TASK GOAL ->
According to the forum thread about pyodbc and the name table_schem, which version of Python is reported in the output of the test run?

TEXT EXCERPT ->
Closed bkline closed 2 years ago
And for a bonus question: does anyone know why the name for the table schema value is table_schem
instead of table_schema
? I don't see any explanation in the documentation for this odd spelling, nor in the code comments.
I am unable to reproduce your issue.
$ python3 tests3/pgtests.py -t test_columns -vv
Library: /home/gord/git/pyodbc/build/lib.linux-x86_64-3.8/pyodbc.cpython-38-x86_64-linux-gnu.so
/home/gord/git/pyodbc/tests3 --> /home/gord/git/pyodbc
python: 3.8.10 (default, Nov 26 2021, 20:14:08)
[GCC 9.3.0]
pyodbc: 4.0.33b6+test_with_dsn /home/gord/git/pyodbc/build/lib.linux-x86_64-3.8/pyodbc.cpython-38-x86_64-linux-gnu.so
odbc: 03.52
driver: psqlodbcw.so 12.01.0000
supports ODBC version 03.51
os: Linux
unicode: Py_Unicode=4 SQLWCHAR=2
Max VARCHAR = 255
Max WVARCHAR = 255
Max BINARY = (not supported)

PROVIDED MATERIAL ->

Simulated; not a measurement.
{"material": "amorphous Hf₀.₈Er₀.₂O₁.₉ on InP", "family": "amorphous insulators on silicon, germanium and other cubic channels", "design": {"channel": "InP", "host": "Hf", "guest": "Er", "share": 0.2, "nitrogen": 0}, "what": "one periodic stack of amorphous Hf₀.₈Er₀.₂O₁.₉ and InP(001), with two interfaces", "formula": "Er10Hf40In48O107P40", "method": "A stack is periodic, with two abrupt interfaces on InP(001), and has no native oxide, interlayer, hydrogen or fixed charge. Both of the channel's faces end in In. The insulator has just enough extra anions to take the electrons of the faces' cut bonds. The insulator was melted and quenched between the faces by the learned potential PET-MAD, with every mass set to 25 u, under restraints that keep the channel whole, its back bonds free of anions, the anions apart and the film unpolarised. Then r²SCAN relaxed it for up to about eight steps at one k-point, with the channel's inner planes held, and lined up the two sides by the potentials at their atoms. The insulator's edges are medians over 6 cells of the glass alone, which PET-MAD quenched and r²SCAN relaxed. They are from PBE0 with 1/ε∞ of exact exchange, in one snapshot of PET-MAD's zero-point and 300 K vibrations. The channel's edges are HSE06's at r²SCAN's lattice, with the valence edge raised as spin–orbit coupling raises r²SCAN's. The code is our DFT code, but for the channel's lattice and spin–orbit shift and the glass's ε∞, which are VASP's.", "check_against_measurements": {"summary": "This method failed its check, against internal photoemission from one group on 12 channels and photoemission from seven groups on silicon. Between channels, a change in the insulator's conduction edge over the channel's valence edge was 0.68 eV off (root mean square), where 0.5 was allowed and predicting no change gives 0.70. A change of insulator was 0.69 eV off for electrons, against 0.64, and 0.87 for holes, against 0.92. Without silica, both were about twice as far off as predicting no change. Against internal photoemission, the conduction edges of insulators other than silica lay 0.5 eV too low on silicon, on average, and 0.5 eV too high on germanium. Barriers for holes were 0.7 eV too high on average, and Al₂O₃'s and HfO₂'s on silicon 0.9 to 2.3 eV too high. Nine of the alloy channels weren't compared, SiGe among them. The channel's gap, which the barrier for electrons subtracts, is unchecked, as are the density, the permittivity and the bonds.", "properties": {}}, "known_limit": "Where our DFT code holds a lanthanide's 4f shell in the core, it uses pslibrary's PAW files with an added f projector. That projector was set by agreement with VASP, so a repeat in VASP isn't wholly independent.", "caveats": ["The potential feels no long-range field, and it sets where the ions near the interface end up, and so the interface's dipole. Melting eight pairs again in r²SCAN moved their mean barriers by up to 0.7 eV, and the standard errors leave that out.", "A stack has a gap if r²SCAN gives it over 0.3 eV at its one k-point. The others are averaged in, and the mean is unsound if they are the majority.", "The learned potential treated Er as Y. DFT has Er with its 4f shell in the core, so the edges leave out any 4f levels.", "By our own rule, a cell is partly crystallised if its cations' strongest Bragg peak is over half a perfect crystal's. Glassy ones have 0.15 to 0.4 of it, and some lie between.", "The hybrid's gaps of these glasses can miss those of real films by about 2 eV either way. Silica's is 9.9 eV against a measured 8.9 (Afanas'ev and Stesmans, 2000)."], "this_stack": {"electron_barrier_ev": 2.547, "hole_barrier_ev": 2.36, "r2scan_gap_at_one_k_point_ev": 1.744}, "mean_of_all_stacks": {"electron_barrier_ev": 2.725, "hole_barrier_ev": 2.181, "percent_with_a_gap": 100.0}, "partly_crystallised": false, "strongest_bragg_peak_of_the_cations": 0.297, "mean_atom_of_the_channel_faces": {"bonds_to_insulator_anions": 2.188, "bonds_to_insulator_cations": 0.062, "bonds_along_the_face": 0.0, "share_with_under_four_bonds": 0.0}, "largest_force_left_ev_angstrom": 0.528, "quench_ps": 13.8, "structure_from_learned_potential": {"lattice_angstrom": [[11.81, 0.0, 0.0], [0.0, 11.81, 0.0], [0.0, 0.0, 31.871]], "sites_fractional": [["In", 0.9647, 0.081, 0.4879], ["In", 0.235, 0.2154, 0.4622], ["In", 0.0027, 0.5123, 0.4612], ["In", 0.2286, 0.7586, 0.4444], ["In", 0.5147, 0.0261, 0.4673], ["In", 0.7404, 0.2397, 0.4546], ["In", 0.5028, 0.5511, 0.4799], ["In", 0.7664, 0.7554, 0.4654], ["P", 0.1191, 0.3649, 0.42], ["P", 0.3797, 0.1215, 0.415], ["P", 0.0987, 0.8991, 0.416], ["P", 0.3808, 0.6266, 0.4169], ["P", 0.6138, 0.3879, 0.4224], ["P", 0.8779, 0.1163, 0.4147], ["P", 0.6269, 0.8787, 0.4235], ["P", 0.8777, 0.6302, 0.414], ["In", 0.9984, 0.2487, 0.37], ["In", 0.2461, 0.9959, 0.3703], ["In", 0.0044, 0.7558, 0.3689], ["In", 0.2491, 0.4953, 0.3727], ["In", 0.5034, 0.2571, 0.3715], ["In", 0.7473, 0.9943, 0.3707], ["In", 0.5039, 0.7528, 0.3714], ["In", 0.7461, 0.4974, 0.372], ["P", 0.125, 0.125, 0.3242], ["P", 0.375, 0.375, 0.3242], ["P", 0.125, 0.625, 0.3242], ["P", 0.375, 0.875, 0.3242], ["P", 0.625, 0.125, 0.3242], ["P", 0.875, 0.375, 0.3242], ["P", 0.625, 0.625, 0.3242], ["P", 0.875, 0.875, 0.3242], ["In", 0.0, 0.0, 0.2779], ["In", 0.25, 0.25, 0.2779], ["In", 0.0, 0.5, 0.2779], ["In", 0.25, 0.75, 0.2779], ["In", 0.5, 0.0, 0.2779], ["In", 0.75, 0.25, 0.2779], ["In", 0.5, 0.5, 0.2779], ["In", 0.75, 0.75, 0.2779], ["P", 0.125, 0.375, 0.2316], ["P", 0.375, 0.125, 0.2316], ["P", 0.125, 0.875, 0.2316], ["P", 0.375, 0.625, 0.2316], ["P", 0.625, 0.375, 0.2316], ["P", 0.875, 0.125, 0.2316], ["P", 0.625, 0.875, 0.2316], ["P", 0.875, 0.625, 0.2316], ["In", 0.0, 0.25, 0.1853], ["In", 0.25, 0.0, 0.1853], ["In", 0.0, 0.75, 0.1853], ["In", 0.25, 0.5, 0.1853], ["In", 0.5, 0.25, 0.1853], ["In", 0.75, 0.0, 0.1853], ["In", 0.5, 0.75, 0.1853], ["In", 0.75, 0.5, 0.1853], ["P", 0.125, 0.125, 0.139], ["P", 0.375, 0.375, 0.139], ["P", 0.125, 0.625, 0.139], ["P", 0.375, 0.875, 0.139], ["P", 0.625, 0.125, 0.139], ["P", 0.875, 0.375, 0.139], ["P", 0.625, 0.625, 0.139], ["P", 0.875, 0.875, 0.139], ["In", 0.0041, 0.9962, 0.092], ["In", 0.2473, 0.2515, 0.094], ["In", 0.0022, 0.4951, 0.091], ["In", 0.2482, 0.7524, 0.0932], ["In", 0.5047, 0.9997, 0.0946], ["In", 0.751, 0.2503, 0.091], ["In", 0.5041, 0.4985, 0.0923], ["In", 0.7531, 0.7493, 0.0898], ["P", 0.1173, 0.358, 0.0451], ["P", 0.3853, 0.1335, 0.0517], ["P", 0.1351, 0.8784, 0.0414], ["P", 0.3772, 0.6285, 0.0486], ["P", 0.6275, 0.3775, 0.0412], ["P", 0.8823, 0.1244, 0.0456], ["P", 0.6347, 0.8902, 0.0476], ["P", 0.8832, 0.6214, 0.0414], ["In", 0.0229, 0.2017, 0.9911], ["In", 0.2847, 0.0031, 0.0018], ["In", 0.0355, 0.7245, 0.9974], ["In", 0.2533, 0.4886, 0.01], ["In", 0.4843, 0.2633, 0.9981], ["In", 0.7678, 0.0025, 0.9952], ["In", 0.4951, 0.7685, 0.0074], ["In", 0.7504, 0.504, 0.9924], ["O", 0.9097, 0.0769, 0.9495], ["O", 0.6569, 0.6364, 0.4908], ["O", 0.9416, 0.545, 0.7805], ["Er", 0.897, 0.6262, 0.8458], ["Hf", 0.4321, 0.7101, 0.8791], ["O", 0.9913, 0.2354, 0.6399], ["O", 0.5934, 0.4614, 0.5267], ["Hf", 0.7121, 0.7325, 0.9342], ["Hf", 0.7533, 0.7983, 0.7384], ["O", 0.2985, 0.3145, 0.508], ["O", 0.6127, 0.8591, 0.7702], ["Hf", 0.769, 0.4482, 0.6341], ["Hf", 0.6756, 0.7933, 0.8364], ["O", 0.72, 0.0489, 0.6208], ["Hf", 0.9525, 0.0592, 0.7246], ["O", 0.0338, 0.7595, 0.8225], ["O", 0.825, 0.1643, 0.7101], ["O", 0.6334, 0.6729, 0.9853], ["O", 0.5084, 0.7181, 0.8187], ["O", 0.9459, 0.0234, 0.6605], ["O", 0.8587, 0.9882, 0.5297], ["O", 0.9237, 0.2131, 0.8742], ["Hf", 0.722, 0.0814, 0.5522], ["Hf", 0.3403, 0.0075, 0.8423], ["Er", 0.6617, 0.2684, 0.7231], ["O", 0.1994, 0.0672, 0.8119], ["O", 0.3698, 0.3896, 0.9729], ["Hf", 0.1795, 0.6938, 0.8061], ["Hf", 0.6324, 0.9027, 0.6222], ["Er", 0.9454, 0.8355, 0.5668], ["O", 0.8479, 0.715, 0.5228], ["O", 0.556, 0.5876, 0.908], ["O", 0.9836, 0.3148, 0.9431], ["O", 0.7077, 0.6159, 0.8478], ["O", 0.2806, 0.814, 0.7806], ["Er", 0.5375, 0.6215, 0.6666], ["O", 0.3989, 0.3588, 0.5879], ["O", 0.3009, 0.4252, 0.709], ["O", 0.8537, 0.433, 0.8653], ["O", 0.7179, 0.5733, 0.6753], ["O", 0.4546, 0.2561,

YOUR SOLUTION ->
The output reports Python version 3.8.10.